Here's a simplified version of my data:
s.uid | v.uid | |
---|---|---|
1 | 1 | 3 |
2 | 2 | 9 |
3 | 3 | 8 |
4 | 4 | 5 |
5 | 5 | 2 |
6 | 9 | 2 |
7 | NA | 7 |
8 | 5 | 9 |
9 | 9 | 5 |
And here is what I want to create:
s.uid | v.uid | s.in.v | v.in.s | |
---|---|---|---|---|
1 | 1 | 3 | 0 | 0 |
2 | 2 | 9 | 0 | 0 |
3 | 3 | 8 | 1 | 0 |
4 | 4 | 5 | 0 | 0 |
5 | 5 | 2 | 1 | 1 |
6 | 9 | 2 | 1 | 1 |
7 | NA | 7 | NA | 0 |
8 | 5 | 9 | 1 | 1 |
9 | 9 | 5 | 2 | 2 |
Note that, where there is an NA, I would like the NA to be preserved.
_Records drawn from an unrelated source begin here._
Simulation summary

chalcopyrite SnZnAs2 (I-42d) by SCAN (remark: doubtful: it includes the strain energy of another functional's geometry) -> E_form -0.2 eV per atom; vs expt.: formation enthalpy = -58.6 kJ/mol
cubic Mg2C (Fm-3m) by TM -> E_form 0.2 eV per atom
tetragonal AgCuCe2O2S2 (P-4m2), 1 + 1 superlattice by PBEsol -> E_form -1.9 eV per atom
tetragonal MgP2 (I4122) by RPA@r2SCAN -> E_form -0.5 eV per atom
orthorhombic Pt2Ni3Co3 (Pmmm), 1 + 1 superlattice by HSE06 (remark: doubtful: it includes the strain energy of another functional's geometry) -> E_form -0.3 eV per atom
orthorhombic Ga2HgZnNi2 (Pmmm), 1 + 1 superlattice by WC -> E_form -0.2 eV per atom
tetragonal InAlMn6Cr4 (P4/mmm), 1 + 1 superlattice by MACE-MPA-0 (machine-learned potential) -> E_form 0.0 eV per atom
TiAlB4 (P6/mmm), 2 + 2 superlattice by HSE06 (remark: doubtful: it includes the strain energy of another functional's geometry) -> E_form -0.6 eV per atom
Zr2Ti2IrCu (Pmm2), 2 + 2 superlattice by r2SCAN+SOC -> E_form -0.4 eV per atom
rhombohedral RhNaSe2 (R-3m) by PET-OMat-S (machine-learned potential) -> E_form -0.7 eV per atom
CoIrNiPtCu6 (Pm), 1 + 1 superlattice by PBEsol -> E_form 0.0 eV per atom
Pb3SnSe2S2 (Pmm2), 1 + 1 superlattice by PBEsol -> E_form -0.5 eV per atom
2H-CuYO2 (P63/mmc) by MACE-MPA-0 (machine-learned potential) -> E_form -2.5 eV per atom
Ti2Co3Ir3 (R-3m), 1 + 1 superlattice by r2SCAN (remark: doubtful: a missing or small moment may come from starting with too little spin, or none) -> E_form -0.4 eV per atom
γ'-MoC by rSCAN (remark: doubtful: it includes the strain energy of another functional's geometry) -> E_form -0.1 eV per atom; vs expt.: MoC (phase not stated): formation enthalpy = -2 kcal/mol (298 K)
orthorhombic IrHfSi (Pnma) by r2SCAN -> E_form -1.2 eV per atom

Simulation summary

Compound; Case; Method; Remark; Result
a-InGaZnO4 cooled at a rate of 3 × 10¹² K/s; "10 O atoms (those within 4 Å of the defect) at an O vacancy (charge +2; the missing O was bonded to 2 Ga and 1 Zn; nearest metals Ga at 1.9 Å, Ga at 2.0 Å, Zn at 2.7 Å, Zn at 2.8 Å and Zn at 3.2 Å)"; r2SCAN meta-GGA; "not checked against measurements; a learned potential made the glass; without the cell's charged background, about 0.2 eV higher per unit of positive charge"; mean initial-state ΔE_B(O 1s) relative to the same atoms with no defect 0.31 eV
indium gallium oxide (amorphous, 3 In per 1 Ga); "14 O atoms (those within 4 Å of the defect) at interstitial H (charge -1; as H on metal; nearest metals In at 1.8 Å, In at 1.9 Å, Ga at 2.8 Å, Ga at 3.2 Å and In at 3.5 Å)"; r2SCAN meta-GGA; "not checked against measurements; a learned potential made the glass; usually not the lowest form at this charge; without the cell's charged background, about 0.2 eV higher per unit of positive charge"; mean initial-state ΔE_B(O 1s) relative to the same atoms with no defect -0.13 eV
amorphous In-Ga-Zn-O (In:Ga:Zn = 2:1:2); 91 O atoms, defect-free, quenched sample 1; r2SCAN meta-GGA; "not checked against measurements; a learned potential made the glass"; "average initial-state chemical shift in O 1s binding energy for the 7 atoms coordinated to 2 Ga and 1 Zn, with respect to the mean over all oxygen atoms 0.14 eV; average initial-state chemical shift in O 1s binding energy for the 4 atoms coordinated to 1 Ga and 3 Zn, with respect to the mean over all oxygen atoms -0.02 eV; average initial-state chemical shift in O 1s binding energy for the 3 atoms coordinated to 2 In and 2 Ga, with respect to the mean over all oxygen atoms -0.09 eV; mean O 1s core-level binding-energy shift for the 8 sites with 2 In, 1 Ga and 1 Zn nearest neighbors (initial state, relative to the mean of all O sites) 0.09 eV; average initial-state chemical shift in O 1s binding energy for the 10 atoms coordinated to 2 In and 1 Zn, with respect to the mean over all oxygen atoms -0.37 eV; average initial-state chemical shift in O 1s binding energy for the 13 atoms coordinated to 2 In and 2 Zn, with respect to the mean over all oxygen atoms 0.15 eV"
amorphous In-Ga-Zn-O (In:Ga:Zn = 1:1:4); "13 O atoms (those within 4 Å of the defect) at interstitial H (charge -1; as H on metal; nearest metals In at 1.8 Å, Ga at 2.4 Å, Zn at 2.6 Å, Zn at 2.7 Å and Ga at 3.3 Å)"; r2SCAN meta-GGA; "not checked against measurements; a learned potential made the glass; usually not the lowest form at this charge; without the cell's charged background, about 0.2 eV higher per unit of positive charge"; mean initial-state ΔE_B(O 1s) relative to the same atoms with no defect -0.16 eV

Ag3 Bi1 O6 Tl2 (space group C2/m, no. 12), (100) biaxial strain, ε∥ = +1.6%, ε⊥ = 0 by hybrid DFT (HSE06) -> calculated min. direct gap 2.383 eV, ΔE vs. the undeformed cell 6.577 meV per atom, mean biaxial stress (tension positive) 3.735 GPa
Ge2 Nb1 O8 Y1 (space group I-4, no. 82) by hybrid DFT (HSE06) -> calculated min. direct gap 4.632 eV, hole effective mass mh* harmonically averaged over directions 1.546 mₑ
As2 Ca1 Mg2 O8 (space group P-3, no. 147), same cell size and shape as CaMg2P2O8 by DD-RSH-CAM -> calculated min. direct gap 8.847 eV
Cd1 Pb5 Se6 (space group C2/m, no. 12) by HISS+SOC -> calculated min. direct gap 0.794 eV
γ-GaSe (space group R3m), +1.5% shear strain between [11-20] and [1-100] by HISS -> calculated min. direct gap 2.283 eV; vs observed: unstrained GaSe (R3m): band gap = 2.0 eV
SrO (space group P63/mmc), on the lattice of BaO by DFT-PBEsol -> calculated min. direct gap 2.036 eV; vs observed: unstrained SrO (NaCl structure, Fm-3m): smallest direct gap = 5.79 eV (2 K, at X)
K2NiF4-type Ca2SiO4 (space group I4/mmm), +1.6% uniaxial strain along [110] by B3PW91 -> calculated min. direct gap 7.219 eV
β-magnesium pyrovanadate, -2% isotropic strain within the (010) plane by hybrid DFT (HSE06) -> calculated min. direct gap 4.318 eV
ZnO (space group P63mc), +1% biaxial strain in the (11-20) plane by r²SCAN0 -> calculated min. direct gap 3.420 eV, ΔE vs. the undeformed cell 1.576 meV per atom, mean biaxial stress (tension positive) 2.191 GPa; vs observed: unstrained ZnO (wurtzite, P63mc): band gap = 3.2 eV
C1 Ga2 S1 (space group I-42d, no. 122) by rSCAN -> calculated min. direct gap 2.096 eV
Au1 Bi3 Cu2 Sr6 (space group Immm, no. 71), same cell size and shape as Ca6Cu2AuBi3 by hybrid DFT (HSE06) -> calculated min. direct gap 0.514 eV
GST-124 (GeSb2Te4) (space group R3m, no. 160), -2% isotropic strain within the (0001) plane by hybrid DFT (HSE06) -> calculated min. direct gap 0.467 eV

I'm currently trying to work in tidyverse and piping where possible, so I would prefer answers in that kind of format, but I'm open to any solution!
I tried adapting user438383's answer to my previous question but it threw an error (I'm quite new to R so I wasn't sure what this meant!):
# DUMMY DATA TEST
s.uid <- c(1:5, 9, NA, 5, 9)
v.uid <- c(3, 9, 8, 5, 2, 2, 7, 9, 5)
dat <- tibble(s.uid, v.uid)
dat %>%
group_by(s.uid) %>%
mutate(s.in.v = cumsum(dat$v.uid %in% s.uid)) %>%
group_by(v.uid) %>%
mutate(v.in.s = cumsum(dat$s.uid %in% v.uid))
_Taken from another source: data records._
Calculated properties

Calculations on alpha-NaVO$_3$ (C2/c, no. 15) with r2SCAN+rVV10 yield a formation energy per atom of -2.52 eV per atom. Measurements on it find a formation enthalpy of -1191.6 kJ/mol (monoclinic, 298 K).
With DFT-r2SCAN, we obtain for Rb$_2$Cd$_3$O$_4$ (C2/c, no. 15) a crystallographic density D$_x$ of 5.61 g/cc, a formation energy ΔE$_{cp}$ relative to the most competing phases of 4 meV per atom and a cohesion energy of 3.04 eV per atom.
With DFT-r2SCAN, we obtain for AlSbO4 (I41md) a V/N of 10.2 Å³/atom.
With r2SCAN+rVV10, we obtain for LaCdAsI$_2$ (R3m, no. 160) a hole effective mass in the heaviest direction of 16.22 m₀, a separation ΔE between the top valence band and the next lower band at the hole band edge of 0.00 eV, a minimum energy separation to the next conduction band for states near the CBM of 0.64 eV, a smallest energy separation to the next band among states near the valence band maximum of 0.00 eV, a magnitude of the exchange splitting of the conduction band edge of 0.00 eV and an abs(E$_v$↑ − E$_v$↓) of 0.00 eV.
With r2SCAN, from the optical spectrum, we obtain for Hf$_2$MoB$_6$ (R-3m, no. 166) a free-carrier plasma energy of 6.22 eV.
With DFT-HSE06, we obtain for Na$_2$TaNbO$_6$ (R3, no. 146) a theoretical minimum direct band gap of 5.90 eV.
With r2SCAN+rVV10, we obtain for HgSeO2F (P2_1/c) a crystallographic density D$_x$ of 5.65 g/cc, a formation energy ΔE$_{cp}$ relative to the most competing phases of 61 meV per atom and a cohesion energy of 2.95 eV per atom.
With r2SCAN+rVV10, we obtain for LiSr$_2$CuH$_6$ (Fm-3m, no. 225) a crystallographic density D$_x$ of 3.93 g/cc, a formation energy ΔE$_{cp}$ relative to the most competing phases of 21 meV per atom and a cohesion energy of 2.87 eV per atom.
Calculations on Li$_2$CoO$_2$F (Cm, no. 8) with r2SCAN+U yield a crystallographic density D$_x$ of 4.26 g/cc and a formation energy ΔE$_{cp}$ relative to the most competing phases of 22 meV per atom.
With DFT-r2SCAN, we obtain for SrAg$_4$Cd$_2$ (I4/mmm, no. 139) an orientationally averaged coefficient of linear thermal expansion α$_L$ at room temperature from fully quasiharmonic r²SCAN calculations of 27.9 ppm/°C and a fraction of the positive thermal expansion cancelled by negative-Grüneisen phonons at room temperature (r2SCAN) of 0.0 %.
Calculations on SiSe (Cmcm, no. 63) with vdW-DF-cx yield a crystallographic density D$_x$ of 3.68 g/cc and a DOS(E$_F$) of 0.048 per eV per atom.
Calculations on LuAgCd$_2$Se$_4$ (P3m1, no. 156) (temperature: 300, bands: hse06, carriers: electrons, doping: 19) with strained cells' levels (r2SCAN, without spin-orbit coupling) yield a conduction-band deformation potential of 4.4 eV.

Computed values

According to GGA-PBEsol, antipolar orthorhombic HfO2 (space group Pbca) in which tantalum substitutes for 6.25% of the cations and nitrogen for 3.12% of the anions (fully relaxed Hf30Ta2O62N2 supercell, one special quasi-random structure) (remark: not checked against measurements) has a shortest edge of the pseudocubic cell of 4.984 Å, a middle edge of the pseudocubic cell of 5.044 Å and a longest edge of the pseudocubic cell of 5.210 Å.
According to DFT-LDA, m-HfO2 (space group P21/c) with substitutional Al at 3.12% and Gd at 3.12% of cation sites plus charge-compensating vacancies at 1.56% of O sites (fully relaxed Hf30AlGdO63 supercell, one special quasi-random structure) (remark: not checked against measurements) has a shortest edge of the pseudocubic cell of 5.060 Å, a middle edge of the pseudocubic cell of 5.137 Å and a longest edge of the pseudocubic cell of 5.206 Å.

Simulation summary

At the hybrid DFT (HSE06) level, a Sn atom (bonded to 6 O at 1.98 to 2.12 Å; 1.3 Å into the rutile SnO2 from the interface) in a stack of amorphous SiO2 on rutile SnO2(101) (remark: one small model of the interface) shows a ground-state IAO charge of Sn of 1.81 e.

Simulation summary

Within HSE06 hybrid DFT, Be2ZnSeS2 [Cmc21, no. 36] is found to have a theoretical least direct gap of 4.52 eV.

Within r2SCAN meta-GGA, a (001)-oriented surface of Pt4KSi4 [I422, no. 97] is found to have a work function of 3.14 eV.

Within r2SCAN+rVV10, In2TlF7 [Cmmm, no. 65] is found to have a volume of 15.1 Å³/atom.

CsScTe4 [C2/m] was studied in r2SCAN+rVV10, where its bulk modulus equals 19 GPa.

Within r2SCAN meta-GGA, a (0001)-oriented surface of Ni4CaB [P6/mmm, no. 191] (non-spin-polarized) is found to have a surface energy of 1.91 J/m2.

HfZr3O [Pm-3m] was studied in r2SCAN meta-GGA, where its formation energy equals -1.18 eV/atom.

SnIn2HgP4 [P-42m, no. 111] was studied in DFT (PBEsol), where its net magnetic moment equals 0.00 μB/atom.

In the lab, Cu3SbS4 (I-42m) shows a band gap of 0.74 eV (famatinite, 298 K). Within HSE06 hybrid DFT, famatinite Cu3SbS4 is found to have a theoretical least direct gap of 0.43 eV and a theoretical band gap with spin-orbit coupling of 0.42 eV.

Within r2SCAN meta-GGA, MgLu2SiO6 [P21/c, no. 14] is found to have a volume of 10.1 Å³/atom.

Within r2SCAN meta-GGA, CdCO3 [Cmcm, no. 63] is found to have a net magnetic moment of 0.00 μB/atom.

NiFe3Zr2 [R-3m, no. 166] was studied in r2SCAN meta-GGA, where its largest atomic moment equals 2.47 μB, its magnetisation equals 0.00 T, its size of the spin polarisation at Fermi level equals 0.00 % and its lead of parallel spins over the best other order equals -57 meV per magnetic atom.

Zn9CuNi12RbSb2 [P4/nmm, no. 129] was studied in r2SCAN meta-GGA, where its elongation of the equilibrium shape equals 1, its flatness of the equilibrium shape equals 7.43, its share of the equilibrium shape on its main form of face equals 80 %, its mean surface energy of the equilibrium shape equals 0.40 J/m² and its formation energy of a 5 nm particle equals -0.127 eV per atom.

Within r2SCAN+rVV10, the (100) surface of Cs2SnI6 [Fm-3m] is found to have a surface energy of 0.23 J/m2.

A neutral N vacancy in NaCa14B5N15 [P4/m] (N-rich) was studied in r2SCAN meta-GGA, where its formation energy equals -1.08 eV.

A (110)-oriented surface of MgGeV2O8 [C2/m, no. 12] was studied in r2SCAN meta-GGA, where its ionization energy equals 7.00 eV.

Within r2SCAN meta-GGA, Au6W9Si16 [I4/mmm, no. 139] is found to have a density of 12.30 g/cm³, an energy above competing phases of 58 meV/atom, a cohesive energy of 5.57 eV/atom and a states at Fermi level of 0.24 per eV per atom.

Error: Problem with `mutate()` input `s.in.v`.
x Input `s.in.v` can't be recycled to size 1.
ℹ Input `s.in.v` is `cumsum(dat$v.uid %in% s.uid)`.
ℹ Input `s.in.v` must be size 1, not 9.
ℹ The error occurred in group 1: s.uid = 1.
One approach is to use the magrittr pipe placeholder dot, and a rowwise
approach, summing the number of TRUE
values of a subset of the column.
dat %>%
mutate(n = row_number()) %>%
rowwise() %>%
mutate(s.in.v = ifelse(is.na(s.uid), NA, sum(s.uid == .$v.uid[1:n], na.rm = T)),
v.in.s = ifelse(is.na(v.uid), NA, sum(v.uid == .$s.uid[1:n], na.rm = T))) %>%
ungroup() %>%
select(-n)
# A tibble: 9 x 5
n s.uid v.uid s.in.v v.in.s
<int> <dbl> <dbl> <int> <int>
1 1 1 3 0 0
2 2 2 9 0 0
3 3 3 8 1 0
4 4 4 5 0 0
5 5 5 2 1 1
6 6 9 2 1 1
7 7 NA 7 NA 0
8 8 5 9 1 1
9 9 9 5 2 2
Note that this is likely not computationally efficient.